There are performance advantages to real lexical scoping when you're compiling your language which you don't get with the fake lexicals of ELisp or Mathematica, since you need some mapping between the dynamic variable and its current value, which means doing lookups (through a hash table or property list or something) and additional layers of indirection.
EDIT: If you have only lexical variables, you can fake dynamic scoping by storing the original value of a global, lexical variable on entering the scope and guaranteeing that the old value is restored upon exiting the scope. In order to ensure that, you'll need something like Lisp's UNWIND-PROTECT or a finally block. I've seen this done using C++ destructors as well, mostly as an exercise.
Dynamically scoped languages are much easier to implement.

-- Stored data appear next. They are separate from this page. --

## CuHg2GaSe3S (Cm)
vdW-DF-cx results
calculated band-gap energy: 0.0 eV

## HfCo3 (Pm-3m)
PBEsol+DMFT results
calculated band-gap energy: 0.0 eV

## WNiCuAl (F-43m)
AM05+SOC results
calculated band-gap energy: 0.0 eV

## Ra3Sr3Se2O4 (P-1)
LC-ωPBE results
calculated band-gap energy: 7.5 eV

## Zn5S4Se (R3m)
DFT-PBEsol results
calculated band-gap energy: 1.5 eV

## LaSc2RhZn2 (I4mm)
WC results
calculated band-gap energy: 0.0 eV

## β-gallium oxide (C2/m), under biaxial strain of +2.4% in the (100) plane, other dimensions fixed
DFT-r2SCAN results
calculated band-gap energy: 2.6 eV
experimental value: unstrained Ga2O3 (monoclinic, C2/m): band gap 4.9 eV

## NaZnAs (P-6m2)
vdW-DF3-opt2 results
remark: doubtful: the gap is so narrow that the bands may be crossed or inverted
calculated band-gap energy: 0.1 eV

To access variables which is not in the current activaiton record / stack frame, one just follows the control links. Static/lexical access links are then not needed, making stack frames smaller.

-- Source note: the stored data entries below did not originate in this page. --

First-principles data

Task: estimate the r2SCAN result for LuAuO$_2$ in #194.
Answer: m$_h$* (harmonic average over directions) 0.709 mₑ

Q: What does r²SCAN+D3(BJ)-ATM give for Ga in #63?
A: The calculated E$_g$ is 0.00 eV.
In experiments on Ga (phase not stated), the band gap is 0 eV (a metal, no gap).

Task: estimate the r2SCAN result for TaGe2 in Fddd.
Answer: minimum optical phonon frequency ω$_{min}$ at the Γ point (imaginary modes negative) 101.0 cm-1

Task: estimate the r2SCAN result for Ag$_3$InGa$_2$O$_6$ in #12.
Answer: highest zone-center phonon frequency of the computed cell 652.6 cm-1 and mixing energy relative to AgInO$_2$ and AgGaO$_2$ in the R$\bar{3}$m structure 14.71 meV atom⁻¹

formula & space group & theory & mean distance from Ba to its 10 nearest neighbours [Å] & mean distance from Sr to its 10 nearest neighbours [Å] \\
\hline
La2SrBaI10 & C2 & r²SCAN & 3.779 & 3.740 \\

We ran optB88-vdW//rev-vdW-DF2 on the formation of CH2* and NH* from CH2NH* on the Mo/N-terminated (001) facet of β-phase Mo2N (remark: not checked against measurements) and found that its reaction energy (each species adsorbed separately) is -0.28 eV.

When the inelastic electron–C4H2 collision yielding the cation C2H⁺ and the anion C2H⁻ in the gas phase (parent molecule: butadiyne) is calculated with ωB97M-V//ωB97X-D3(BJ) (remark: not checked against measurements), the thermochemical threshold energy at 0 K is 15.50 eV.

Computed values

Q: What does r2SCAN meta-GGA give for anti-K2NiF4-type Ca4Sb2O ((001) in-plane biaxial strain of -3%)?
A: The total energy per atom referenced to zero strain is 19.52 meV/atom and the mean in-plane stress (negative in compression) is -4.243 GPa.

diamond cubic Si (Fd-3m), Bi on Si's site next to Te on Si's site by DFT (r2SCAN) => lowest total energy found for defects 3.85 Å apart minus that of the nearest pair in the +3 charge state -0.16 eV, lowest total energy found for defects 4.52 Å apart minus that of the nearest pair in the +3 charge state -0.27 eV, lowest total energy found for defects 5.45 Å apart minus that of the nearest pair in the +3 charge state -0.32 eV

Compound & Space group & System & Method & Remark & Density of states within about 0.4 eV of the Fermi energy [states/eV per atom] \\
\hline
Mo1 S3 Se7 Ta4 & Cm, no. 8 & Sb substituting for S (site 1 of 3), 1 out of 9 & r²SCAN+SOC & - & 0.494 \\
Cu3 Sb1 Se4 & P-43m, no. 215 & I substituting for Se, 1 out of 16 & r²SCAN & - & 0.417 \\
Ca5Mg & P-62m & neutral Ca vacancy (next to 10 Ca and 2 Mg), 36-atom cell & HSE12 & - & 0.754 \\
Hf4Co7Ge6 & Im-3m & W substituting for Hf, 1 in 8 & HISS & doubtful: the cells may be in different spin or electronic states, so their differences needn't come from the stated change & 0.203 \\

Dynamic variables can be "unpredictable" at runtime, because one needs to know in which order the actual stackframes are to know which variable will be used. This information is not available by just looking at the static structure of the code. One could quite easily get caught out if the actual call graph of the program is not easy to predict at implementation time. Thats why most languages today have static scoping (most Exception systems however, are dynamic as this is the most practical).
However in some cases, dynamically scoped variables are very useful. For example when redirecting output, you could using dynamic variables set standard output for local code and all code called from there on.

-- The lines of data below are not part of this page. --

DFT results

Compound, Symmetry, Case, experiment, Functional, Result
MoWTe4, Pmn2_1, (001) in-plane biaxial strain of -0.5%, -, PBE+D3(BJ), density of electronic states g(E) within roughly 0.4 eV on either side of the Fermi level 0.323 states/eV per atom; strain energy E_s 0.571 meV per atom; ⟨σ_∥⟩ (tension positive) -0.736 GPa
cubic NbC, -, -, "shear modulus 198 GPa (room-temperature experiment of Brown et al. 1966), Young's modulus 580 GPa, C11 620 GPa (rock salt, single crystal), C12 200 GPa (rock salt, single crystal), C44 150 GPa (rock salt, single crystal), Poisson's ratio 0.22 (experiment of Brown et al. 1966)", PET-OMat-S (machine-learned potential), polycrystalline shear modulus in the Voigt-Reuss-Hill approximation 149.9 GPa; Young's modulus (Voigt–Reuss–Hill average) 382.3 GPa; single-crystal elastic constant C11 582.1 GPa; single-crystal elastic constant C12 134.2 GPa; single-crystal elastic constant C44 114.0 GPa; Poisson's ratio ν_H in the Hill approximation 0.275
Calculated properties

Task: estimate the SevenNet-0 (machine-learned potential) result for rhombohedral NaBiF4 [R-3m, #166].
Answer: formation energy -2.5 eV per atom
DFT results

According to r2SCAN+U, MnFe(BO3)2 (P-1) has a mean spins with what they induce (Mn) of 4 μB and a mean spins with what they induce (Fe) of 5 μB. At the r²SCAN level, Mn1 S3 Zr1 (P21/m, #11) shows a mean spins with what they induce (Mn) of 4.94 μB.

(let ((*standard-output* *some-other-stream*))
(stuff))
In this common-lisp example (from Seibel), standard output is bound to another stream for the duration of the let form, (inside its enclosing parens). When execution leaves the let, it goes back to whatever it was beforehand. See http://gigamonkeys.com/book/variables.html Peter Seibels free and excellent book, Practical Common Lisp, for a good discussion. In Seibels own words:
Dynamic bindings make global variables much more manageable, but it's important to notice they still allow action at a distance. Binding a global variable has two at a distance effects--it can change the behavior of downstream code, and it also opens the possibility that downstream code will assign a new value to a binding established higher up on the stack. You should use dynamic variables only when you need to take advantage of one or both of these characteristics.
Well, there's a bunch of websites that discuss the pro's and con's, so I'm not going there.
One interesting language that has some features that faintly resemble dynamic scope is XSLT; although XSLT's templates and variables and the like are lexically scoped, XSLT is of course all about XML - and the current position in the xml tree is "dynamically scoped" in the sense that the context node is global and thus that XPath expressions are evaluated not according to XSLT's lexical scope but according to it's dynamic evaluation.
Dynamic scope is/was easier to implement with interpreters. Most early Lisp interpreters were using dynamic scope. After several years lexical scope was found to have an advantage, but was first mostly implemented in Lisp compilers. Several implementations appeared that implemented dynamic scope in interpreted code and lexical scope in compiled code. Some provided a special language construct to provide closures. Lisp dialects like Scheme and Common Lisp required then that there is no difference between interpreted and compiled code and thus interpreted based implementations had to implement lexical scope, too.
Early Smalltalk implementations implemented dynamic scope. All kinds of Lisp dialect implementations implemented dynamic scope (Interlisp, UCI Lisp, Lisp Machine Lisp, MacLisp, ...).
Almost all new Lisp dialects from the last 20 years use lexical scope by default or even exclusively. Several publications have described in detail how to implement Lisp with lexical scope - so there is no excuse not to use lexical scope.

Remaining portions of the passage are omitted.